Eventually Consistent Read

  • If we read just after a write, it's possible we'll get unexpected response because of replication.
  • Used by DynamoDb by default but the following API provide a ConsistentRead parameter which you can set to True
    • GetItem
    • Query
    • Scan

Primary Keys

  • Option 1: Partition key only (HASH)

    • Partition key must be unique for each iterm.

    • Partition key must be diverse so that data is distributed.

    • Example: user_id for a users table.

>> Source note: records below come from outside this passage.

Calculated properties

| formula | space group | case | measured | theory | remark | result |
|---|---|---|---|---|---|---|
| HfV2NiSi4 | No. 6 | - | - | r2SCAN meta-GGA | - | electronic density of states near the Fermi level (within about 0.2 eV) 0.567 states/eV per atom |
| RuCo6Ag3 | P3m1 | +3.6% uniaxial strain along [1-100] | - | HSE06 hybrid DFT | - | electronic density of states near the Fermi level (within about 0.2 eV) 0.319 states/eV per atom; degree of spin polarisation around EF -25.15 %; maximum local spin moment 2.379 Bohr magnetons |
| Nb2ZrSeTe5 | No. 156 | biaxial ε∥ = -2.4%, (0001) plane | - | MGGAC | - | electronic density of states near the Fermi level (within about 0.2 eV) 0.595 states/eV per atom |
| Li2RhGa | F-43m | +1.2% biaxial strain in the (001) plane | - | HSE12s | - | electronic density of states near the Fermi level (within about 0.2 eV) 0.277 states/eV per atom; mean carrier speed at the Fermi energy 9.290 10⁵ m/s; E_strain -0.020 meV/atom; mean biaxial stress (tension positive) 0.581 GPa |
| Sb2Se5 | C2/m | - | - | BEEF-vdW | - | electronic density of states near the Fermi level (within about 0.2 eV) 0.056 states/eV per atom |
| Sr2Pt | R-3m | - | - | r2SCAN meta-GGA | - | electronic density of states near the Fermi level (within about 0.2 eV) 0.377 states/eV per atom; mean carrier speed at the Fermi energy 5.246 10⁵ m/s |
| CeIrAl4Ga2 | No. 123 | P = 6 GPa | - | DFT (PBEsol) | - | electronic density of states near the Fermi level (within about 0.2 eV) 0.794 states/eV per atom |
| ordered Ga2S2Se0.5Te0.5 | No. 12 | P = 12 GPa | - | rev-vdW-DF2 | - | electronic density of states near the Fermi level (within about 0.2 eV) 0.381 states/eV per atom |
| NiSi2 | Fm-3m | +1.5% biaxial strain in the (001) plane | - | DFT-LDA | - | electronic density of states near the Fermi level (within about 0.2 eV) 0.292 states/eV per atom; mean carrier speed at the Fermi energy 6.650 10⁵ m/s; E_strain 2.162 meV/atom; mean biaxial stress (tension positive) 2.201 GPa |
| Pd5Cu3 | No. 123 | at the lattice parameters of Au5Cu3 | - | HSEsol | - | electronic density of states near the Fermi level (within about 0.2 eV) 0.426 states/eV per atom |
| Mn3FeHg2Al2 | No. 69 | - | - | optPBE-vdW | - | electronic density of states near the Fermi level (within about 0.2 eV) 0.575 states/eV per atom; degree of spin polarisation around EF -33.06 %; maximum local spin moment 3.016 Bohr magnetons |
| Hf2NbTe6 | No. 12 | - | - | rVV10 | - | electronic density of states near the Fermi level (within about 0.2 eV) 0.542 states/eV per atom; Voigt–Reuss–Hill shear modulus 14.08 GPa; Young's modulus (Voigt–Reuss–Hill average) 36.42 GPa; ν_VRH 0.293 |
| L12 CoPt3 | - | uniaxial strain ε = -1% along [001] | unstrained CoPt3 (L1_2 ordered, Pm-3m): ordered moment = 1.64 μB (for Co, bulk, chemically ordered, polarized neutron scattering) | MS-PBEl | - | electronic density of states near the Fermi level (within about 0.2 eV) 1.358 states/eV per atom; mean carrier speed at the Fermi energy 3.279 10⁵ m/s; degree of spin polarisation around EF -48.96 %; maximum local spin moment 2.181 Bohr magnetons |
| LaPtGe2Si | No. 107 | - | - | DFT (PBEsol) | - | electronic density of states near the Fermi level (within about 0.2 eV) 0.274 states/eV per atom |
| Eu2MgZnAl6 | C222 | +1.5% biaxial strain in the (100) plane | - | r2SCAN meta-GGA | doubtful | electronic density of states near the Fermi level (within about 0.2 eV) 0.524 states/eV per atom |
| NbCoCu4 | No. 216 | - | - | rMS-RPBEl | - | electronic density of states near the Fermi level (within about 0.2 eV) 0.402 states/eV per atom |
| CoPt3Ni2Si3 | No. 44 | uniaxial strain ε = +0.5% along [001] | - | DFT (PBEsol) | - | electronic density of states near the Fermi level (within about 0.2 eV) 0.699 states/eV per atom; E_strain 0.240 meV/atom; axial stress under uniaxial loading (tensile positive) 0.961 GPa |
| Pt3Se2 | R32 | - | - | HSE06 hybrid DFT | - | electronic density of states near the Fermi level (within about 0.2 eV) 0.339 states/eV per atom; Voigt–Reuss–Hill shear modulus 31.90 GPa; Young's modulus (Voigt–Reuss–Hill average) 88.41 GPa; c11 185.3 GPa; c12 117.7 GPa; c13 81.78 GPa |
| InTe | Fm-3m | +2% uniaxial strain along [110] | - | r2SCAN meta-GGA | - | electronic density of states near the Fermi level (within about 0.2 eV) 0.478 states/eV per atom; mean carrier speed at the Fermi energy 9.403 10⁵ m/s; E_strain 1.535 meV/atom; axial stress under uniaxial loading (tensile positive) 0.756 GPa |
| Co2Cu2Al3 | No. 107 | - | - | optB88-vdW | - | electronic density of states near the Fermi level (within about 0.2 eV) 0.452 states/eV per atom; degree of spin polarisation around EF 5.84 %; maximum local spin moment 0.462 Bohr magnetons |
| Ti2NbSiGe5 | No. 5 | P = 8 GPa | - | r²SCAN+rVV10 | - | electronic density of states near the Fermi level (within about 0.2 eV) 0.292 states/eV per atom |
| PtPd5 | No. 189 | - | - | DFT-LDA | - | electronic density of states near the Fermi level (within about 0.2 eV) 2.222 states/eV per atom |
| Mn4CoAl5 | No. 123 | biaxial ε∥ = +1%, (001) plane | - | r2SCAN meta-GGA | - | electronic density of states near the Fermi level (within about 0.2 eV) 0.475 states/eV per atom; degree of spin polarisation around EF -35.22 %; maximum local spin moment 2.856 Bohr magnetons; E_strain 1.663 meV/atom; mean biaxial stress (tension positive) 2.084 GPa |
| Ta8Co | No. 139 | biaxial ε∥ = -3%, (001) plane | - | HSE06 hybrid DFT | - | electronic density of states near the Fermi level (within about 0.2 eV) 0.634 states/eV per atom; E_strain 31.83 meV/atom; mean biaxial stress (tension positive) -10.60 GPa |
| Fe3Pt2Ni | C2/m | at 3 GPa | - | r2SCAN meta-GGA | - | electronic density of states near the Fermi level (within about 0.2 eV) 0.556 states/eV per atom; degree of spin polarisation around EF -49.26 %; maximum local spin moment 3.163 Bohr magnetons |
| PtCu | No. 65 | - | - | vdW-DF3-opt1 | - | electronic density of states near the Fermi level (within about 0.2 eV) 0.679 states/eV per atom |
| VPd3 | No. 221 | uniaxial strain ε = +4.5% along [001] | - | r2SCAN meta-GGA | doubtful: the cells may be in different spin or electronic states, so their differences needn't come from the stated change | electronic density of states near the Fermi level (within about 0.2 eV) 0.886 states/eV per atom; mean carrier speed at the Fermi energy 2.954 10⁵ m/s; degree of spin polarisation around EF 59.80 %; maximum local spin moment 1.747 Bohr magnetons; E_strain -0.488 meV/atom; axial stress under uniaxial loading (tensile positive) 6.755 GPa |
| VNiGa | No. 194 | - | - | HSE06 hybrid DFT | - | electronic density of states near the Fermi level (within about 0.2 eV) 0.648 states/eV per atom; Voigt–Reuss–Hill shear modulus 64.09 GPa; Young's modulus (Voigt–Reuss–Hill average) 172.5 GPa; c11 333.5 GPa; c12 150.0 GPa; c13 114.8 GPa |
| Sc2InN | R-3m | +2% uniaxial strain along [0001] | - | MN15-L | - | electronic density of states near the Fermi level (within about 0.2 eV) 0.479 states/eV per atom; mean carrier speed at the Fermi energy 4.927 10⁵ m/s |
| Sr2CoO3H | No. 71 | - | - | rMS-RPBEl | - | electronic density of states near the Fermi level (within about 0.2 eV) 0.279 states/eV per atom; degree of spin polarisation around EF -67.25 %; maximum local spin moment 0.474 Bohr magnetons |
| rock-salt zinc monoselenide | - | - | - | HSE06 hybrid DFT | - | electronic density of states near the Fermi level (within about 0.2 eV) 0.137 states/eV per atom |
| W2ReTe4Se2 | No. 156 | - | - | rVV10 | - | electronic density of states near the Fermi level (within about 0.2 eV) 0.257 states/eV per atom |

  • Option 2: Partition key + Sort key

    • Combination must be unique.

    • Data is grouped by partition key.

    • Sort key = range key

    • Example: users-game table

      • user_id for partition key
      • game_id for sort key

New Features

  • Transactions

    • All or nothing type of operations.
    • We can coordinate insert, update and delete operations across multiple tables.
    • Include up to 10 unique items or up to 4MB of data per transaction.
  • On-demand

    • No capacity planning needed (WCU/RCU) - scales automatically.
    • It is 2.5x more expensive than provisioned capacity.
    • Helpful for spikes and unpredictable loads or if the application has a very low throughput.

Other Features

  • Security

    • We get VPC endpoints to access DynamoDB without internet.
    • IAM policies
    • Encryption at rest using AWS KMS.
    • Encryption at transit is handled by SSL/TLS.
  • Backup and restore

    • DynamoDB provides point in time restores (just like any RDS).
    • Backup does not have any performance impact on the tables.
  • Global tables

    • Multi region, fully replicated, high performance.
  • Replication

    • Dynamo provides active-active replication.
    • To replicate data, DynamoDB Streams should be enabled.
    • Useful for low latency, DR purposes.
  • Migration

    • DMS can be used to migrate data to DynamoDB (from Mongo, Oracle, MySQL, st3, etc.).